U.S. Waives 100-Year-Old Shipping Law to Aid Puerto Rico

Late on yesterday evening on Sunday October 16th, the Biden Administration approved a waiver of U.S. shipping rules to aid Puerto Rico. The island finds itself in desperate need of liquified natural gas following the devastation of Hurricane Fiona.

The Situation

On September 18th, 2022, Hurricane Fiona made landfall in Puerto Rico as a category one storm. It proceeded to leave an island-wide power outage for its 3.3 million people in its wake. It left many citizens of Puerto Rico devastated, without power and water for a significant stretch of time. Now, nearly a month later to the day, the Biden Administration is stepping in to help.

It was announced late last night by the Department of Homeland Security (DHS) the United States would issue a waiver of the Jones Act. The Jones Act, a law over 100 years old that requires goods moved between U.S. ports to be carried by a ship bearing a U.S. flags, has been lifted to, “address Puerto Rico’s needs as recovery efforts from Hurricane Fiona continue,” the department said in a statement.

The Path Forwards

The act from Biden’s Administration comes on the heels of approval by the DHS in late September, previously citing the need for “sufficient diesel to run generators needed for electricity and the functioning of critical facilities,” following the widespread devastation suffered nearly a month ago.

Prior to DHS approval, Puerto Rico Governor Pedro Pierluisi asked the White House for a waiver of the Jones Act as the scarcity of fuel became apparent. Along with a group of 8 lawmakers, they asked for a one-year waiver as they and their people face “an unprecedented uphill battle to rebuild its homes, businesses, and communities.”
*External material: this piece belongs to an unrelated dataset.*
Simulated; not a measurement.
{"formula": "As2O5", "space_group": "P2_12_12_1", "property": "relaxed structure and ground state", "method": {"name": "revPBE+D3", "program": "dft", "in_general": "The crystal is relaxed with density functional theory in a plane-wave PAW code, using revPBE+D3, with spin. That is revPBE, a GGA functional, with the D3(BJ) correction for dispersion forces. DFT starts from a learned potential's guess (PET-MAD or PET-OMat) where that lies near the starting structure, and from the starting structure too where the guess goes far. A few collinear magnetic orders are tried wherever a moment survives, and the relaxation keeps the starting symmetry unless such an order lowers it. All this is at 0 K, for perfectly ordered crystals, without zero-point energy, spin–orbit coupling or a Hubbard U."}, "values": {"volume_Å3_per_atom": 12.46, "density_g_per_cm3": 4.38, "formation_energy_eV_per_atom": -0.985, "band_gap_eV": 1.86, "least_direct_gap_eV": 1.88, "magnetic_order": "none"}, "structure": {"cell": {"a": 4.693, "b": 8.472, "c": 8.773}, "sites": [["As", "4a", 0.1111, 0.0308, 0.2837], ["As", "4a", 0.1199, 0.6534, 0.9017], ["O", "4a", 0.051, 0.0012, 0.4759], ["O", "4a", 0.0831, 0.3225, 0.5341], ["O", "4a", 0.1545, 0.1186, 0.7519], ["O", "4a", 0.191, 0.5251, 0.3251], ["O", "4a", 0.2169, 0.2221, 0.2476]], "relaxed_in": "revPBE+D3", "starting_structure": "a measured one from the Crystallography Open Database", "before_relaxation": {"space_group": "P2_12_12_1", "cell": {"a": 4.626, "b": 8.45, "c": 8.646}, "sites": [["As", "4a", 0.116, 0.0326, 0.2836], ["As", "4a", 0.1216, 0.6525, 0.9015], ["O", "4a", 0.05, 0.0061, 0.4743], ["O", "4a", 0.0951, 0.3166, 0.5403], ["O", "4a", 0.1329, 0.1061, 0.7547], ["O", "4a", 0.1683, 0.5155, 0.3324], ["O", "4a", 0.2112, 0.2257, 0.251]]}}, "measured": ["Measured at an unlisted temperature: a = 4.626 Å, b = 8.450 Å and c = 8.646 Å (Jansen, Angewandte Chemie, 1977; COD 9012846). The relaxed volume is 3.2% larger. In the measured cell, the relaxed fractional coordinates put every atom within 0.15 Å of its measured place."], "notes_on_the_results": {"notes": ["Relaxed As₂O₅: space group P2_12_12_1, 28 atoms in the primitive cell, 12.46 Å³ per atom, 4.38 g/cm³", "Neighbours: As1 has 4 O at 1.70 to 1.73 Å [AsO₄ tetrahedron, angles 99 to 119°]. As2 has 6 O at 1.81 to 1.89 Å [AsO₆ octahedron, angles 81 to 98°]. O1, O2, O3, O4 and O5 have 2 As at 1.70 to 1.89 Å (121 to 134° apart).", "Formation energy: −0.985 eV per atom, from grey As (space group R-3m) and O₂ molecules.", "Magnetism: no moments survive from a start with parallel spins.", "Band gap (revPBE+D3): 1.86 eV, indirect, from the zone-boundary point k = (0, 0.5, 0.5) to Γ. The least direct gap is 1.88 eV, at Γ. Here k is in the reciprocal axes of the conventional cell."]}, "run_times": {"this_calculation": ["revPBE+D3 single point, 2 runs (28 atoms): 51 s (108 k-points) and 54 s (45 k-points, spin-polarised) on 4 vCPUs (AMD EPYC).", "revPBE+D3 relaxation (28 atoms, 45 k-points, 7 steps): 9 s on 16 vCPUs (AMD EPYC).", "revPBE+D3 single point with band energies (28 atoms, 24 k-points, bands at 53 k-points): 57 s on 16 vCPUs (Intel Xeon).", "revPBE+D3 single point with band energies (28 atoms, 24 k-points, bands at 9 k-points): 30 s on 4 vCPUs (AMD EPYC).", "s-dftd3, D3 dispersion energies at several volumes (28 atoms): 1 s on 4 vCPUs (AMD EPYC).", "Together these used 27 vCPU-minutes."]}}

shortest: none", "structure": {"cell_A": [[5.397, 5.397, 0.0], [-16.192, 10.795, 0.0], [0.0, 0.0, 44.8]], "symbols": "S S Cu Cu W S S S S Cu Cu W S S S S Cu Cu W S S S S Cu Cu W S S S S Cu Cu W S S S S Cu Cu W S S S S Cu Cu W S S S S Cu Cu W S S S S Cu Cu W S S S S Cu Cu W S S S S Cu Cu W S S S S Cu Cu W S S S S Cu Cu W S S S S Cu Cu W S S S S Cu Cu W S S S S Cu Cu W S S S S Cu Cu W S S S S Cu Cu W S S S S Cu Cu W S S S S Cu Cu W S S Te Te Te Ta Ta Ta Te Te Te Te Te Te Ta Ta Ta Te Te Te Te Te Te Ta Ta Ta Te Te Te Te Te Te Ta Ta Ta Te Te Te Te Te Te Ta Ta Ta Te Te Te Te Te Te Ta Ta Ta Te Te Te Te Te Te Ta Ta Ta Te Te Te Te Te Te Ta Ta Ta Te Te Te", "substrate_atoms": 140, "positions_from_the_learned_potential_A": [[-12.2, 9.38, 6.62], [-9.39, 12.2, 6.62], [-10.79, 13.49, 7.93], [-8.1, 10.8, 7.92], [-8.1, 13.49, 7.91], [-9.39, 14.78, 9.21], [-6.81, 12.2, 9.21], [-9.51, 12.08, 11.74], [-12.08, 9.51, 11.74], [-8.1, 10.79, 13.03], [-10.79, 13.49, 13.03], [-10.79, 10.79, 13.03], [-6.69, 12.08, 14.32], [-9.51, 14.9, 14.32], [-12.21, 9.38, 16.79], [-9.38, 12.21, 16.79], [-10.79, 13.49, 18.08], [-8.1, 10.79, 18.08], [-8.1, 13.49, 18.08], [-9.38, 14.78, 19.37], [-6.81, 12.21, 19.37], [-9.52, 12.1, 21.97], [-12.09, 9.52, 21.96], [-8.08, 10.79, 23.21], [-10.8, 13.49, 23.28], [-10.79, 10.79, 23.26], [-6.63, 12.05, 24.48], [-9.52, 14.92, 24.58], [-1.41, 9.38, 6.62], [-3.99, 6.81, 6.62], [-5.4, 8.09, 7.93], [-2.7, 5.4, 7.92], [-2.7, 8.1, 7.91], [-3.99, 9.38, 9.21], [-1.42, 6.81, 9.21], [-4.11, 6.69, 11.74], [-1.29, 9.51, 11.74], [-2.7, 5.4, 13.03], [-5.4, 8.1, 13.03], [-5.4, 5.4, 13.03], [-1.29, 6.69, 14.32], [-4.11, 9.51, 14.32], [-1.41, 9.38, 16.79], [-3.99, 6.81, 16.79], [-5.4, 8.1, 18.08], [-2.7, 5.4, 18.08], [-2.7, 8.1, 18.08], [-3.99, 9.38, 19.37], [-1.41, 6.81, 19.37], [-4.1, 6.67, 21.83], [-1.28, 9.49, 21.82], [-2.7, 5.4, 23.15], [-5.4, 8.09, 23.1], [-5.4, 5.39, 23.12], [-1.31, 6.71, 24.46], [-4.07, 9.46, 24.37], [-6.81, 9.38, 6.62], [-9.39, 6.81, 6.62], [-10.79, 8.09, 7.93], [-2.7, 10.8, 7.92], [-8.1, 8.1, 7.91], [-9.39, 9.38, 9.21], [-6.81, 6.81, 9.21], [-9.51, 6.69, 11.74], [-6.69, 9.51, 11.74], [-8.1, 5.4, 13.03], [-10.79, 8.1, 13.03], [-5.4, 10.79, 13.03], [-6.69, 6.69, 14.32], [-9.51, 9.51, 14.32], [-6.81, 9.38, 16.79], [-9.38, 6.81, 16.79], [-10.79, 8.1, 18.08], [-8.1, 5.4, 18.08], [-8.1, 8.1, 18.08], [-9.38, 9.38, 19.37], [-6.81, 6.81, 19.37], [-9.51, 6.7, 21.85], [-6.71, 9.52, 21.86], [-2.69, 10.79, 23.1], [-10.77, 8.09, 23.19], [-5.38, 10.78, 23.14], [-6.69, 6.68, 24.39], [-9.47, 9.48, 24.5], [-12.2, 14.78, 6.62], [1.41, 1.41, 6.62], [0.0, 2.69, 7.93], [-13.5, 10.8, 7.92], [2.7, 2.7, 7.91], [1.41, 3.98, 9.21], [-12.21, 12.2, 9.21], [1.29, 1.29, 11.74], [4.11, 4.11, 11.74], [-13.49, 10.79, 13.03], [0.0, 2.7, 13.03], [0.0, 0.0, 13.03], [-12.08, 12.08, 14.32], [1.29, 4.11, 14.32], [3.99, 3.99, 16.79], [1.41, 1.41, 16.79], [-0.0, 2.7, 18.08], [-13.49, 10.79, 18.08], [2.7, 2.7, 18.08], [1.41, 3.99, 19.37], [-12.21, 12.21, 19.37], [-14.88, 12.07, 21.96], [-12.06, 14.89, 21.96], [-13.49, 10.79, 23.29], [0.01, 2.71, 23.21], [-16.19, 10.8, 23.25], [-12.07, 12.06, 24.59], [1.27, 4.13, 24.51], [-1.41, 3.99, 6.62], [1.41, 6.81, 6.62], [0.0, 8.09, 7.93], [2.7, 5.4, 7.92], [-2.7, 2.7, 7.91], [-3.99, 3.98, 9.21], [-1.42, 1.41, 9.21], [1.29, 6.69, 11.74], [-1.29, 4.11, 11.74], [2.7, 5.4, 13.03], [0.0, 8.1, 13.03], [-0.0, 5.4, 13.03], [-1.29, 1.29, 14.32], [-4.11, 4.11, 14.32], [-1.41, 3.99, 16.79], [1.41, 6.81, 16.79], [0.0, 8.1, 18.08], [2.7, 5.4, 18.08], [-2.7, 2.7, 18.08], [-3.99, 3.99, 19.37], [-1.41, 1.41, 19.37], [1.3, 6.67, 21.89], [-1.27, 4.1, 21.89], [2.7, 5.41, 23.21], [-0.01, 8.09, 23.14], [-0.0, 5.41, 23.19], [-1.31, 1.32, 24.5], [-4.12, 4.11, 24.42], [-1.57, 1.76, 38.18], [-11.57, 14.45, 38.12], [-7.89, 13.48, 37.69], [2.03, 6.25, 36.3], [-0.08, 0.27, 36.23], [-10.29, 13.17, 36.16], [-8.46, 11.35, 34.8], [3.32, 4.96, 34.35], [-9.4, 14.98, 34.28], [-7.75, 13.29, 31.57], [-1.59, 1.73, 31.59], [-11.41, 14.26, 31.04], [-9.53, 12.49, 29.65], [-8.8, 9.43, 29.54], [-0.35, 0.47, 29.56], [-9.29, 14.89, 28.17], [-8.39, 11.3, 27.53], [3.31, 4.99, 27.63], [-9.66, 7.16, 38.18], [-3.47, 9.05, 38.12], [0.2, 8.08, 37.69], [-6.07, 11.65, 36.3], [-8.18, 5.67, 36.23], [-2.19, 7.77, 36.16], [-0.37, 5.95, 34.8], [-4.78, 10.36, 34.35], [-1.3, 9.58, 34.28], [0.33, 7.99, 31.42], [-9.7, 7.21, 31.27], [-3.31, 8.9, 31.06], [-1.47, 7.29, 29.44], [-1.09, 3.52, 29.54], [-8.39, 5.75, 29.48], [-1.16, 9.51, 27.84], [-0.14, 5.71, 27.79], [-4.86, 10.44, 27.59], [1.13, 4.46, 38.18], [-14.26, 11.75, 38.12], [-10.59, 10.78, 37.69], [-0.67, 3.55, 36.3], [2.62, 2.97, 36.23], [-12.99, 10.47, 36.16], [-11.16, 8.65, 34.8], [0.62, 2.26, 34.35], [-12.09, 12.28, 34.28], [-10.44, 10.66, 31.5], [1.02, 4.53, 31.32], [-14.11, 11.59, 31.02], [-12.32, 9.71, 29.68], [-6.5, 11.71, 29.56], [2.4, 3.2, 29.51], [-11.98, 12.14, 28.22], [-10.97, 8.47, 27.8], [0.6, 2.22, 27.65], [-6.96, 9.85, 38.18], [-6.17, 6.35, 38.12], [-2.5, 5.38, 37.69], [-8.77, 8.95, 36.3], [-5.48, 8.36, 36.23], [-4.89, 5.07, 36.16], [-3.07, 3.25, 34.8], [-7.47, 7.66, 34.35], [-4.0, 6.88, 34.28], [-2.39, 5.3, 31.29], [-6.92, 9.8, 31.55], [-5.98, 6.18, 30.93], [-4.21, 4.34, 29.48], [1.99, 6.67, 29.52], [-5.67, 8.63, 29.48], [-3.89, 6.8, 27.99], [-2.9, 3.12, 27.48], [-7.53, 7.75, 27.68]], "relaxed_positions_A": [[-12.2, 9.38, 6.62], [-9.39, 12.2, 6.62], [-10.79, 13.49, 7.93], [-8.1, 10.8, 7.92], [-8.1, 13.49, 7.91], [-9.39, 14.78, 9.21], [-6.81, 12.2, 9.21], [-9.51, 12.08, 11.74], [-12.08, 9.51, 11.74], [-8.1, 10.79, 13.03], [-10.79, 13.49, 13.03], [-10.79, 10.79, 13.03], [-6.69, 12.08, 14.32], [-9.51, 14.9, 14.32], [-12.21, 9.38, 16.79], [-9.38, 12.21, 16.79], [-10.79, 13.49, 18.08], [-8.1, 10.79, 18.08], [-8.1, 13.49, 18.08], [-9.38, 14.78, 19.37], [-6.81, 12.21, 19.37], [-9.51, 12.1, 21.9], [-12.08, 9.51, 21.89], [-8.08, 10.79, 23.16], [-10.8, 13.5, 23.2], [-10.78, 10.79, 23.18], [-6.62, 12.05, 24.44], [-9.52, 14.92, 24.5], [-1.41, 9.38, 6.62], [-3.99, 6.81, 6.62], [-5.4, 8.09, 7.93], [-2.7, 5.4, 7.92], [-2.7, 8.1, 7.91], [-3.99, 9.38, 9.21], [-1.42, 6.81, 9.21], [-4.11, 6.69, 11.74], [-1.29, 9.51, 11.74], [-2.7, 5.4, 13.03], [-5.4, 8.1, 13.03], [-5.4, 5.4, 13.03], [-1.29, 6.69, 14.32], [-4.11, 9.51, 14.32], [-1.41, 9.38, 16.79], [-3.99, 6.81, 16.79], [-5.4, 8.1, 18.08], [-2.7, 5.4, 18.08], [-2.7, 8.1, 18.08], [-3.99, 9.38, 19.37], [-1.41, 6.81, 19.37], [-4.09, 6.68, 21.77], [-1.28, 9.49, 21.76], [-2.7, 5.41, 23.1], [-5.4, 8.09, 23.04], [-5.4, 5.4, 23.04], [-1.31, 6.71, 24.41], [-4.07, 9.47, 24.32], [-6.81, 9.38, 6.62], [-9.39, 6.81, 6.62], [-10.79, 8.09, 7.93], [-2.7, 10.8, 7.92], [-8.1, 8.1, 7.91], [-9.39, 9.38, 9.21], [-6.81, 6.81, 9.21], [-9.51, 6.69, 11.74], [-6.69, 9.51, 11.74], [-8.1, 5.4, 13.03], [-10.79, 8.1, 13.03], [-5.4, 10.79, 13.03], [-6.69, 6.69, 14.32], [-9.51, 9.51, 14.32], [-6.81, 9.38, 16.79], [-9.38, 6.81, 16.79], [-10.79, 8.1, 18.08], [-8.1, 5.4, 18.08], [-8.1, 8.1, 18.08], [-9.38, 9.38, 19.37], [-6.81, 6.81, 19.37], [-9.51, 6.7, 21.79], [-6.71, 9.53, 21.8], [-2.69, 10.79, 23.03], [-10.77, 8.09, 23.14], [-5.38, 10.79, 23.07], [-6.69, 6.69, 24.32], [-9.48, 9.48, 24.44], [-12.2, 14.78, 6.62], [1.41, 1.41, 6.62], [0.0, 2.69, 7.93], [-13.5, 10.8, 7.92], [2.7, 2.7, 7.91], [1.41, 3.98, 9.21], [-12.21, 12.2, 9.21], [1.29, 1.29, 11.74], [4.11, 4.11, 11.74], [-13.49, 10.79, 13.03], [0.0, 2.7, 13.03], [0.0, 0.0, 13.03], [-12.08, 12.08, 14.32], [1.29, 4.11, 14.32], [3.99, 3.99, 16.79], [1.41, 1.41, 16.79], [0.0, 2.7, 18.08], [-13.49, 10.79, 18.08], [2.7, 2.7, 18.08], [1.41, 3.99, 19.37], [-12.21, 12.21, 19.37], [-14.89, 12.08, 21.89], [-12.08, 14.9, 21.9], [-13.49, 10.79, 23.2], [0.01, 2.71, 23.16], [-16.19, 10.8, 23.18], [-12.06, 12.07, 24.5], [1.27, 4.14, 24.46], [-1.41, 3.99, 6.62], [1.41, 6.81, 6.62], [0.0, 8.09, 7.93], [2.7, 5.4, 7.92], [-2.7, 2.7, 7.91], [-3.99, 3.98, 9.21], [-1.42, 1.41, 9.21], [1.29, 6.69, 11.74], [-1.29, 4.11, 11.74], [2.7, 5.4, 13.03], [0.0, 8.1, 13.03], [0.0, 5.4, 13.03], [-1.29, 1.29, 14.32], [-4.11, 4.11, 14.32], [-1.41, 3.99, 16.79], [1.41, 6.81, 16.79],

The process took nearly a month, as after a 2020 decision, the only long-term waivers to be permitted without review are those that adversely affect the U.S. military. Timelines aside, the liquified natural gas waiver comes after consultation with the departments of transportation and energy “to assess the justification for the waiver request and based on input from the Governor of Puerto Rico and others on the ground supporting recovery efforts,” U.S. Secretary of Homeland Security Alejandro Mayorkas said in a statement.

In Conclusion

Waiving the Jones Act is no small feat, and the fact the government has been able to do so in under a month shows just how devastating the situation in Puerto Rico is. The last time it was waived was in 2017 under the Trump Administration. The response to Hurricane Irma and Hurricane Harvey resulted in a one-week waiver to ensure oil and gas operators delivered fuel to emergency responders.